Six contemporary painters who expand and compress space in unpredictable ways are featured in “Accordion Space,” in the West and Crowell galleries in the Feigenbaum Center for Visual Arts.

Laini Nemett, the John D. MacArthur Assistant Professor of Drawing and Painting, curated the exhibition. A free reception, open to the public, will be held at the galleries Friday, Oct. 20, 5-7 p.m.

“The artists in this show bring us in with familiar moments and push us back to take in the whole: their canvases, like accordions, modulating between a whisper and a bellow, and back again,” Nemett says.

The featured artists are:

Aschely Cone: Cone presents paintings that create patterned veils while also suggesting windows or doorways through which to travel. A recent recipient of the St. Mary’s College of Maryland Teaching Fellowship, she is represented by the Hamiltonian Gallery in Washington D.C.

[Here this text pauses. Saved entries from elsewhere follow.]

compound & symmetry & method & remark & result \\
\hline
VWC & P-3m1 & PET-MAD-S 1.6 (machine-learned potential) & - & K_0 268 GPa \\
CdZn3S3Te & Cm & Stillinger-Weber (force field) & - & min. optical phonon freq. at Γ (imag. as negative) 76.84 cm⁻¹ \\
PdV₂ & Fd-3m & PBEsol & - & D(E) averaged from about 0.2 eV below to about 0.2 eV above E_F 1.095 states/eV per atom; shear modulus (VRH average) 74.13 GPa; VRH Young's modulus 197.5 GPa; Drude plasma energy ħω_p averaged over directions 4.216 eV; product of resistivity and electron mean free path, averaged over directions 8.216 10⁻¹⁶ Ω m²; structural energy difference relative to the P4/nmm form 99.13 meV/atom \\
Pt₈Zr & I4/mmm & PBEsol & - & D(E) averaged from about 0.4 eV below to about 0.4 eV above E_F 0.831 states/eV per atom \\
ordered TlGaSe₁.₅Te₀.₅ & R3m & HSE06+D3(BJ) & - & calculated E_g 0.52 eV \\
In₃Ag₄Sn & P-6m2 & rVV10 & doubtful & D(E) averaged from about 0.2 eV below to about 0.2 eV above E_F 0.435 states/eV per atom \\
Pd₂TaTiSi₂ & Amm2 & r2SCAN & - & V/N 15.2 Å³ per atom \\
IrRuMgGe & F-43m & PBEsol & - & E_form -0.30 eV atom⁻¹ \\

Simulation summary

Task: estimate the DFT (PBEsol) result for GeO4W (space group Pnna).
Answer: calculated band gap 1.12 eV

Q: What does HSE06 hybrid DFT give for triniobium aluminide (Nb3Al) (space group P4/mmm)?
A: The calculated band gap is 0.00 eV.
As measured, Nb3Al (phase not stated) has a band gap of 0 eV (a metal, no gap).

Q: What does DD-r2SCANH give for iodine pentafluoride (IF5) (space group Cmc21) (+3% equibiaxial strain in (001), other strain components zero)?
A: The calculated band gap is 9.80 eV.

Task: estimate the DFT (PBEsol) result for CaRu2S5O (space group Cm) (+2% uniaxial strain along [100], other dimensions held).
Answer: calculated band gap 0.00 eV

Task: estimate the GW (G0W0@r2SCAN) result for Ga2TeSe (space group P-3m1) (remark: doubtful: the result may owe much to the strain of another method's geometry).
Answer: calculated band gap 1.30 eV
Experiment gives GaTe0.5Se0.5 (alloy, monoclinic, C2/m) a band gap of 1.8 eV (nanostructure, photoluminescence).

Q: What does DFT-LDA give for Ta2RuC (space group P63/mmc) (at 15 GPa)?
A: The calculated band gap is 0.00 eV.

Task: estimate the DFT (PBEsol) result for Cs2H2SSe (space group P-1) (P-1 ordering, 100% unlike pairs).
Answer: calculated band gap 2.83 eV

Q: What does HSE06 hybrid DFT give for Al3VZr2 (space group R-3m) (FM spin arrangement)?
A: The calculated band gap is 0.00 eV.

Q: What does DFT (PBEsol) give for CoPW4 (space group P4/mcc)?
A: The calculated band gap is 0.00 eV.

Task: estimate the HSE06 hybrid DFT result for KLiO4Zn3 (space group Cm) (+1.5% (001) biaxial strain).
Answer: calculated band gap 3.32 eV

Task: estimate the r2SCAN+D4 result for In2S2Te (space group R3m).
Answer: calculated band gap 0.00 eV

Task: estimate the HSEsol result for BeHg4Te5 (space group I-4) (+1.6% (001) biaxial strain).
Answer: calculated band gap 0.45 eV

Task: estimate the HSE06 hybrid DFT result for AlB2LuO6 (space group R-3).
Answer: calculated band gap 7.76 eV

Q: What does DFT (PBEsol) give for KNa2O4V (space group I-42m)?
A: The calculated band gap is 3.84 eV.

Q: What does HSE06 hybrid DFT give for AgEuFTe (space group P4/nmm)?
A: The calculated band gap is 1.92 eV.

Q: What does DFT (PBEsol) give for CuScSe2 (space group R-3m)?
A: The calculated band gap is 0.72 eV.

Calculated properties

formula & symmetry & system & theory & result \\
\hline
O3-sodium titanium disulfide & R3̄m & neutral titanium vacancy (V_Ti), simulation box of 28 atoms & r2SCAN & average DOS within approximately ±0.4 eV of the Fermi level 0.381 states/eV per atom \\
Pd₂Ni₃ & Pm & - & HISS & calculated E_g 0.00 eV \\
Ta₅Pd & P4/mmm & neutral hydrogen interstitial (Hᵢ), relative to the pure elements, supercell of 24 atoms & r2SCAN & E_form -0.32 eV \\
PbB2Se4 & I422 & (100) surface, 7.4 Å film & PBEsol & EA 3.88 eV \\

MEAM (force field) predicts that 6H-silicon carbide (under biaxial strain of +1.6% in the (11-20) plane) has a V/N of 10.6 Å³ per atom. In the lab, unstrained SiC (6-layer polytype, P63mc) shows a volume of 10.36 Å³/atom (diffraction).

Doron Langberg: Painting from personal life, Israeli native Langberg addresses issues of gender and sexuality with bold color, gestural brushwork and sensitive portraiture. This year, he is participating in the prestigious Sharpe Walentas Studio Program in New York.

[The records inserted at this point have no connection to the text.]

Computed values

Compound  Symmetry  System  Theory  Result
CdBiS$_{2}$Br (110) surface  C2/m  slab thickness = 7.8 Å  DFT-PBE  average nearest-neighbor distance 2.590 angstrom; slab thickness between the outermost nuclei 7.135 angstrom; minimum atomic pair distance r$_{min}$ 2.521 angstrom
ScInN2  C2/m  (100) surface, 13.6 Å film  DFT (LDA)  average nearest-neighbor distance 2.216 angstrom; slab thickness between the outermost nuclei 11.38 angstrom; minimum atomic pair distance r$_{min}$ 2.121 angstrom
Cd2HgS2Te  P3m1  (11-20) surface, 4.3 Å film  DFT-r2SCAN  average nearest-neighbor distance 2.524 angstrom; slab thickness between the outermost nuclei 3.159 angstrom; minimum atomic pair distance r$_{min}$ 2.465 angstrom
CoCu (001) surface  P2/m  slab thickness = 12.1 Å  DFT-PBEsol  average nearest-neighbor distance 2.406 angstrom; slab thickness between the outermost nuclei 10.26 angstrom; minimum atomic pair distance r$_{min}$ 2.363 angstrom
geikielite (MgTiO3)  R-3  (0001) surface, 18.5 Å film  DFT-PBEsol  average nearest-neighbor distance 1.895 angstrom; slab thickness between the outermost nuclei 16.56 angstrom; minimum atomic pair distance r$_{min}$ 1.840 angstrom
Li$_{2}$AgAl (110) surface  F$\bar{4}$3m  slab thickness = 11.0 Å  DFT-PBEsol  average nearest-neighbor distance 2.630 angstrom; slab thickness between the outermost nuclei 9.020 angstrom; minimum atomic pair distance r$_{min}$ 2.579 angstrom
YSc$_{2}$In$_{2}$N$_{5}$ (010) surface  Immm  slab thickness = 9.3 Å  DFT-PBEsol  average nearest-neighbor distance 2.248 angstrom; slab thickness between the outermost nuclei 7.171 angstrom; minimum atomic pair distance r$_{min}$ 2.192 angstrom
LiAuSn2  P-3m1  (10-10) surface, 7.4 Å film  DFT (LDA)  average nearest-neighbor distance 2.667 angstrom; slab thickness between the outermost nuclei 5.923 angstrom; minimum atomic pair distance r$_{min}$ 2.643 angstrom
Cr$_{3}$CoS$_{4}$Br$_{4}$  -  sheet  DFT-PBE  average nearest-neighbor distance 2.377 angstrom; thickness excluding van der Waals radii 5.610 angstrom; a 7.003 angstrom; lattice parameter b 9.326 angstrom; average nearest-neighbor distance around Cr (CN = 6) 2.431 angstrom; average nearest-neighbor distance around Co (CN = 6) 2.346 angstrom
Zr$_{4}$CN (010) surface  Cmmm  slab thickness = 3.8 Å  DFT-PBEsol  average nearest-neighbor distance 2.218 angstrom; slab thickness between the outermost nuclei 2.903 angstrom; minimum atomic pair distance r$_{min}$ 2.206 angstrom
scandium orthotantalate (100) surface  Cmmm  slab thickness = 10.1 Å  DFT-PBE  average nearest-neighbor distance 1.950 angstrom; slab thickness between the outermost nuclei 9.453 angstrom; minimum atomic pair distance r$_{min}$ 1.848 angstrom
B1 zirconium(III) nitride (110) surface  -  slab thickness = 6.4 Å  DFT (LDA)  average nearest-neighbor distance 2.154 angstrom; slab thickness between the outermost nuclei 4.629 angstrom; minimum atomic pair distance r$_{min}$ 2.134 angstrom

Susan Lichtman: Lichtman, a figurative painter, uses scenes from the first floor of her house and her studio as a stage for unfolding moments that offer a poetic twist to the everyday. She is an associate professor of painting at Brandeis University in Waltham, Mass.

Sangram Majumdar: Majumdar starts from observation, such as paper cut-outs in a dollhouse or the view into a hallway window at night. He conceals and reveals forms to create a heavily documented archive of looking. A native of Kolkata, India, Majumdar resides in Brooklyn and teaches painting at the Maryland Institute College of Art.

Claire Sherman: Sherman, of New York City, is influenced by the writings of philosophers Edmund Burke, Immanuel Kant and Jean-François Lyotard, who address the sublime and the beauty of the natural world. Fluctuating between abstraction and representation, and inspired by traveling, her imagery alludes to specific places and dramatic landscapes. An associate professor at Drew University in Madison, N.J., she is represented by D.C. Moore Gallery in Chelsea.

Didier William: A native of Port-au-Prince who chairs the MFA Program at the Pennsylvania Academy of Fine Arts, William draws from memory, oratory and historical archives to reimagine narratives of the black diaspora. Weaving recognizable forms with poured paint, etched wood and stuccoed surfaces, his paintings collide in questions of race, gender, identity and Haitian history.

“Accordion Space” runs through Nov. 14.